For example, in Madanmohan and De', the phrase 'to configure key settings' is one of those dangling, sounds-as-though-it-means-something-but-not-quite-sure-what phrases with which their paper abounds. Tony Byrne's version makes things clear: you must be able to configure the damn software with your browser, rather than faff around with a text editor, or write more code. By deleting the key words 'via simple browser interfaces', Madanmohan and De' convert a straightforward observation into a non-committal abstraction.

I should point out, because you are bound to be wondering by now, that Mr Byrne's article is dated May 2003, whereas Open Source Reuse was published in the November/December 2004 issue of IEEE Software. Mr Byrne is not cited in the Madanmohan and De' paper.

After this I got interested. The next paragraph in Madanmohan and De' turned out to be hacked out of another passage of Mr Byrne's, with a sentence in the middle bizarrely plucked from a much earlier paragraph. As before, the boys from Bangalore made an exemplary job of murdering the meaning, while allowing technical words to live.

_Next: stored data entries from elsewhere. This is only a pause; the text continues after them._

# ML estimates for real and hypothetical materials

barium in silver at 750 K was studied in ML-r2SCAN, where its segregation free energy at grain boundaries (ΔF_seg) equals -1.31 eV.
Within ML-r2SCAN, potassium in nickel at 800 K is found to have a segregation free energy at grain boundaries (ΔF_seg) of -1.98 eV.
Within ML-r2SCAN, manganese in silver at 450 K is found to have a segregation free energy at grain boundaries (ΔF_seg) of -0.01 eV.
Within ML-r2SCAN, beryllium in platinum at 550 K is found to have a segregation free energy at grain boundaries (ΔF_seg) of -0.40 eV.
Task: estimate the ML-HSE result for ordered Ga0.75Al1.25S3 (space group R3).
Answer: V/N 20.0 Å³ per atom

Q: What does ML-r²SCAN give for Ca2Co3Fe2B4 (space group Fmmm)?
A: The real part of the dielectric constant at a wavelength of 633 nm is 1.1.

Task: estimate the ML-r²SCAN+U result for MgCo2O4 (space group Fd-3m).
Answer: ε_0 − ε_∞ 3.18

Q: What does ML-r²SCAN give for BaRhPdP2 (space group I-4m2)?
A: The elastic stiffness C66 is 22.5 GPa.

Task: estimate the ML-r²SCAN+U result for NiNb3C6 (space group Cmmm).
Answer: transverse wave speed c_T 4.78 km/s

Task: estimate the ML-r²SCAN result for Zr2Cr3Co (space group R-3m).
Answer: colour parameter L* 81.0

Task: estimate the ML-r²SCAN result for Ba3Hf2Zr4N9 (space group P-6m2).
Answer: Drude plasma energy (maximum over directions) 3.46 eV

Task: estimate the ML-r²SCAN+U result for SrNi3(CO3)4 (space group Pm).
Answer: hydrostatic pressure coefficient of the energy gap 24 meV/GPa

Q: What does ML-r²SCAN give for Zr2CrAl3 (space group P63/mmc)?
A: The real part of the dielectric constant at a wavelength of 633 nm is 2.9.

Task: estimate the ML-r²SCAN result for Mn7IrO16 (space group Immm).
Answer: vibrational zero-point energy 79 meV/atom

Q: What does ML-r²SCAN give for AcYRh4 (space group Cmmm)?
A: The net magnetization is 0.000 μB per atom.

Task: estimate the ML-r²SCAN result for Mg3Al3B8RuRh12 (space group P-6m2).
Answer: magnetic polarization J 0.018 T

I went back to the paper, and started googling other dubious-looking passages. A bizarre earlier section (although very readable by Madanmohan and De''s standards) caught my eye; it claimed that the surveyed companies used, among other things, artificial intelligence to locate open source code.

Just think about that for a moment. 'Which open source programmer's editor do you recommend, K9?' 'I hear Notepad++ is very good, master. I have transmitted its url to the Tardis's browser.' 'Good dog, K9!'

I googled diligently, and discovered this pdf presentation. This (earlier, uncited) publication by a group of Spanish and Italian academics lists various techniques for locating open source code (with no claim that they were in commercial use). Madanmohan and De' present this list as their own - indeed as their own results, established by their survey.

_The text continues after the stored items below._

formula  method  remark  Schottky barrier to the conduction band [eV]
hexagonal Si₃N₄(0001) with a Ru₅Si₃(010) overlayer, fit 2  ML-r2SCAN+rVV10 with HSE06 band edges  this method failed a lab check  4.2
PbZrO₃(100) with a Pd(100) overlayer, fit 4  ML-r2SCAN+rVV10 with HSE06 band edges  this method failed a lab check  2.4
SiO₂(110) [I4̄2d] with a V₂AlN(101̄0) [P6₃/mmc] overlayer  ML-r2SCAN+rVV10 with HSE06 band edges  this method failed a lab check  2.7
BaS(100) with an YPt₃(100) overlayer  ML-r2SCAN+rVV10 with HSE06 band edges  this method failed a lab check  0.8
ScPdSb(110) with a CoSi₂(111) overlayer  ML-r2SCAN+rVV10 with HSE06 band edges  this method failed a lab check  0.4
CuInTe₂(110) with a NbC(100) overlayer  ML-r2SCAN+rVV10 with HSE06 band edges  this method failed a lab check  0.5
BiOI(001) with a Ca(111) overlayer  ML-r2SCAN+rVV10 with HSE06 band edges  this method failed a lab check  -0.6
SrSe(100) with a Ru(101̄0) overlayer  ML-r2SCAN+rVV10 with HSE06 band edges  this method failed a lab check  0.7
Gd₃NbO₇(010) with an IrO₂(110) overlayer  ML-r2SCAN+rVV10 with HSE06 band edges  this method failed a lab check; 4f levels left out  2.8
Bi₂Al₄O₉(001) with a Ti₃B₄(001) overlayer  ML-r2SCAN+rVV10 with HSE06 band edges  this method failed a lab check  1.0
GeS(001) with a RuO₂(110) overlayer  ML-r2SCAN+rVV10 with HSE06 band edges  this method failed a lab check  1.2
P63/mmc Pt2B(10-10) on Fm-3m YN(100)  ML-r2SCAN+rVV10 with HSE06 band edges  this method failed a lab check  0.0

Two hits felt like enough. I retired to bed, triumphant.

Spreading the news

I don't know what one should do in this situation. What I have done doesn't seem to have got me anywhere, so you should probably treat the following as a recipe for failure.

The first thing that occurred to me was, that before bandying the word 'plagiarism' about, I had better check my conclusions with a grown up. Kevlin Henney needs no introduction to the serious C++ community; his is a computing name of considerable weight, and experience showed him to be a soft touch when invited to perform unrewarding favours.

I sent Kevlin the paper, and a longer, more detailed version of the explanation above. He replied, concurring that Madanmohan and De' had indeed copied their paper as I have described.

I sent my data to my OU tutor. His reply left me with the strong impression that he had still neither read the paper nor my critique of it:

I'm not qualified to comment on whether a paper published by the IEEE is acceptable or not. If you have an issue with the paper, it would be worth contacting the OU e.g. the Course Manager […] As regards your study, I'd suggest taking the paper at face value irrespective of any doubts you may have over its provenance, and continuing to answer the question.

I approached the course manager, and, after a few days, got a long reply from the chair of the course team, expertly disclaiming any responsibility for the article, and advising me to bog off and buckle down:

[...] the course team agrees that you should follow your tutor's advice and answer the TMA question as set. Note that we have used the article […] in good faith (IEEE Software, the journal in which the article is published, is a prestigious peer reviewed journal). Note also that when we choose an article for the reader it does not necessarily mean that we agree with it or even think it is a good article […] You may be right about plagiarism and we would encourage you to raise the issue with IEEE Software, as it is the responsibility of the journal's editorial board to assure the quality of all their published material…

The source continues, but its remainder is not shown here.